20 year legal exemption must go

Wednesday, February 3, 2016

Wednesday 3rd February marks the 19th anniversary of an agreement that has allowed the logging industry a legal exemption from Australia’s environment laws.

Jill Redwood from Environment East Gippsland, where this exemption from commonwealth laws was first introduced says the Turnbull government is planning to instate another 20 years of this special treatment.

“We have one more year before this archaic agreement expires. To continue this out-dated, anti-environmental exemption to the laws for a passé and declining industry is deplorable”.

“Being exempt from environmental laws has caused the status of many forest dependent wildlife to take a nose dive. Some are now critically endangered, like the Leadbeaters Possum (Victoria’s faunal emblem) and the Swift Parrot while others like our Gliders are being added to threatened species lists”.

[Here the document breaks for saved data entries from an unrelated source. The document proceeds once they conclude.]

PET-OMAD-S (machine-learned potential) predicts that zinc-blende Si₀.₅Sn₀.₅ has a volume of 26.9 Å³/atom.
r2SCAN+D3(BJ) predicts that SnSSe in Pm has a volume of 24.7 Å³/atom.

DFT results

crystal	space group	case	theory	remark	result	experiment
TaSSe	P63mc	-	optB88-vdW	-	DOS within ~0.2 eV of EF 0.821 states/eV per atom	-
ordered HfVSi₁.₅Ge₀.₅	Pm	+2.4% biaxial strain in the (001) plane	r2SCAN meta-GGA	-	longest V–X distance (X = first-shell neighbor) 2.926 Å; ε⊥ (normal to the (001) plane) -2.369 %	-
ScB₇N₈	Imm2	-	DFT-LDA	doubtful: it includes the strain energy of another functional's geometry	formation enthalpy -1.19 eV per atom	-
ordered Ba₀.₅Sr₀.₅RuO₃	Amm2	+1.5% biaxial strain in the (100) plane	MACE-MPA-0 (machine-learned potential)	-	strain energy per atom 4.364 meV atom⁻¹; mean in-plane stress (negative in compression) 3.529 GPa	-
MgMnS₂	R3m	-	SevenNet-0 (machine-learned potential)	not the ground state; without LO-TO splitting	highest optical phonon frequency at Γ 309 cm⁻¹	-
Ti3InN4	Pm-3m	-	GFN1-xTB (tight binding)	-	K0 232 GPa	-
TlSe	I4/mcm	-	PET-OMat-S (machine-learned potential)	-	cell volume per atom 30.4 Å^3/atom	volume = 28.02 Å³/atom (diffraction)
Na₃Cd₂	P4/mmm	at 2 GPa	DFT (PBEsol)	-	lattice parameter a 3.748 Å; unit-cell parameter c 17.45 Å; crystal density 3.981 g cm⁻³; average nearest-neighbor distance 3.146 Å; average distance from the Cd site to the atoms in its nearest-neighbour shell 3.147 Å	-
ordered W₀.₅Mo₀.₅	Cmmm	+1.6% uniaxial strain along [001]	LDA (VWN)	-	calculated energy gap 0.00 eV	-
MoReP2Cl2	Cm	-1.5% biaxial strain in the (100) plane	DFT-LDA	-	DOS within ~0.2 eV of EF 0.479 states/eV per atom	-
NbSSe	-	sheet	r2SCAN meta-GGA	doubtful	WF 5.97 eV	-
NaNiVO₄	Cmcm	-	DFT (PBE)	-	cell volume per atom 11.8 Å^3/atom	-
NbTi₃Si₄	Pmmm	-	DFT-LDA	-	DOS within ~0.2 eV of EF 0.568 states/eV per atom	-
AgAl3	Cmmm	-	SevenNet-l3i5 (machine-learned potential)	-	formation enthalpy 0.03 eV per atom	-
Pb₃ZrNb₂O₉	P4mm	+1.6% uniaxial strain along [001]	DFT (PBEsol)	-	⟨ε⊥⟩ -0.438 %	-
TaMo₃S₈	P-6m2	+4.5% biaxial strain in the (0001) plane	PBE+D3(BJ)	-	lattice parameter a 3.332 Å; unit-cell parameter c 23.74 Å; crystal density 5.277 g cm⁻³; average nearest-neighbor distance 2.451 Å; minimum distance from Mo to its nearest neighbors 2.443 Å; longest Mo–X distance (X = first-shell neighbor) 2.445 Å	-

“We need to make native forest logging accountable” said Jill Redwood. “It’s time to bring it in line with other Australian industries and strip its preferential treatment. It has had 19 years of immunity from the law at great cost to our forests and the public purse”.

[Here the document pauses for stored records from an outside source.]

Simulation summary

L12 Pt₃Mn (No. 221) by PW91 → calculated bandgap energy 0.0 eV
Ti-Nb compound TiNb₅ (No. 10) by PBE → volume per atom 18 A^3/atom
WReS₂Se₂ (No. 187), ε_biax = +0.75% in the (0001) plane by optB88-vdW → volume per atom 20 A^3/atom
fcc Pd by SCAN → N(E) within ~0.2 eV of E_F 2.032 states/eV per atom, mean Fermi speed 2.971 10⁵ m/s
Cr2PBr2I (Pmm2) by HSE06 → magnetic moment per atom 1.0 μB/atom
lanthanum cobalt copper antimonide (La₂CoCuSb₄) (No. 115), ε_biax = -0.75% in the (001) plane by WC (remark: doubtful) → magnetic moment per atom 0.1 μB/atom
Pd-Fe-Zn compound PdFeZn₂ (No. 123), using the PdPtZn₂ cell parameters by rVV10 → magnetic moment per atom 0.6 μB/atom
copper zinc tin oxide (CuZnSn₂O₆) (No. 146), pressure: 16 GPa by PBEsol → magnetic moment per atom 0.1 μB/atom
Fe-Co-Pt compound Fe₃Co₅Pt₈ (No. 38) by PBEsol → formation energy -0.1 eV per atom
MgB₂H₈, two-dimensional (2D) nanosheet by r2SCAN → E_vac − E_CBM 2.8 eV
Pb2Si3C3Sn2 (R3m), at 4 GPa by LDA → unit cell dimension a 3.185 Å, unit-cell edge length c 57.53 Å, ρ 7.612 g/cm3, average nearest-neighbor distance 2.220 Å, shortest C–neighbor distance in the first coordination shell 1.822 Å, maximum distance from C to its first-shell neighbors 2.047 Å
indium copper oxide (InCu₃O₂) (No. 166), pressure: 10 GPa by LDA (VWN) → calculated bandgap energy 0.0 eV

{"compound": "GeO₂ (germanium oxide)", "system": "interstitial carbon (Cᵢ) diffusion, α-quartz, neutral", "method": "RPA+ on r2SCAN's orbitals", "remark": "this method missed its lab check", "migration energy E_m parallel to [0 0 1] [eV]": 2.99}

Simulation summary

[LDA] V2WMo (#225), under 1.5 GPa pressure: volume = 13.7 Å³ per atom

“Such critical wildlife habitat is worth far more standing than as a cheap export commodity. Our timber needs are 85% supplied by tree plantations. This is where the jobs and security for the industry is”.

“Over the past 19 years our forests in East Gippsland and across the country have been systematically clearfelled, mostly sold cheaply to overseas pulp and paper factories”.

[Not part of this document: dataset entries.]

{"formula": "awaruite (FeNi3)", "case": "(311) slab, 4.2 Å thick film", "xc": "SevenNet-l3i5 (machine-learned potential)", "surface formation energy [J/m2]": 1.98}
{"formula": "Sc2MnC2", "sg": "C2/m", "case": "(010) surface, 9.3 Å film", "xc": "DFT (r2SCAN)", "surface formation energy [J/m2]": 1.51}
{"formula": "ordered MnP0.5As0.5", "sg": "No. 31", "case": "(100) slab, 9.7 Å thick film", "xc": "DFT (r2SCAN)", "remark": "doubtful: it includes the strain energy of another functional's geometry", "surface formation energy [J/m2]": 1.24}
{"formula": "Al4AuPdY2", "sg": "No. 38", "case": "(010) slab, 6.5 Å thick film", "xc": "PET-MAD-S 1.6 (machine-learned potential)", "surface formation energy [J/m2]": 1.50}
{"formula": "Sc3GeTe2", "sg": "No. 70", "case": "(001) slab, 12.0 Å thick film", "xc": "PET-OMAD-S (machine-learned potential)", "surface formation energy [J/m2]": 1.43}
{"formula": "Pt5P2", "sg": "C2/c", "case": "(001) surface, 3.7 Å film", "xc": "r²SCAN+SOC", "remark": "doubtful: it includes the strain energy of another functional's geometry", "surface formation energy [J/m2]": 1.48}
{"formula": "ordered Ba0.5Sr0.5Te", "sg": "No. 123", "case": "(110) slab, 17.0 Å thick film", "xc": "MS0", "surface formation energy [J/m2]": 0.27}
{"formula": "HfZr5In4", "sg": "P4/mmm", "case": "(110) surface, 8.8 Å film", "xc": "WC", "remark": "doubtful: it includes the strain energy of another functional's geometry", "surface formation energy [J/m2]": 1.51}
{"formula": "BaScAu", "sg": "P4/nmm", "case": "(100) surface, 12.0 Å film", "xc": "BEEF-vdW", "remark": "doubtful: it includes the strain energy of another functional's geometry", "surface formation energy [J/m2]": 0.71}
{"formula": "Ba2CoB2O6", "sg": "C2/m", "case": "(100) surface, 12.5 Å film", "xc": "DFT (PBEsol)", "remark": "not the ground state", "surface formation energy [J/m2]": 0.66}
{"formula": "AuV8", "sg": "No. 139", "case": "(110) slab, 6.3 Å thick film", "xc": "PET-OMAD-S (machine-learned potential)", "surface formation energy [J/m2]": 2.95}
{"formula": "Cu2MgSiS2Se2", "sg": "No. 42", "case": "(110) slab, 13.8 Å thick film", "xc": "PBEsol+U", "remark": "doubtful: it includes the strain energy of another functional's geometry", "surface formation energy [J/m2]": 0.68}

“It’s time to set in place a new phase of valuing forests, keeping them upright and onshore for the many values they provide for Australia”.

 

  • When the agreement between the state and federal govt was signed, EGipp was promised a multi-million dollar economic boost – 400 new jobs – a bright future.
  • There were 20 sawmills at the time – it’s now down to 5. It employs less than 0.05% of the regional workforce.
  • The joint MR of 3rd Feb 1997 promised world class protection of old growth and biodiversity – both of which have declined rapidly in that time.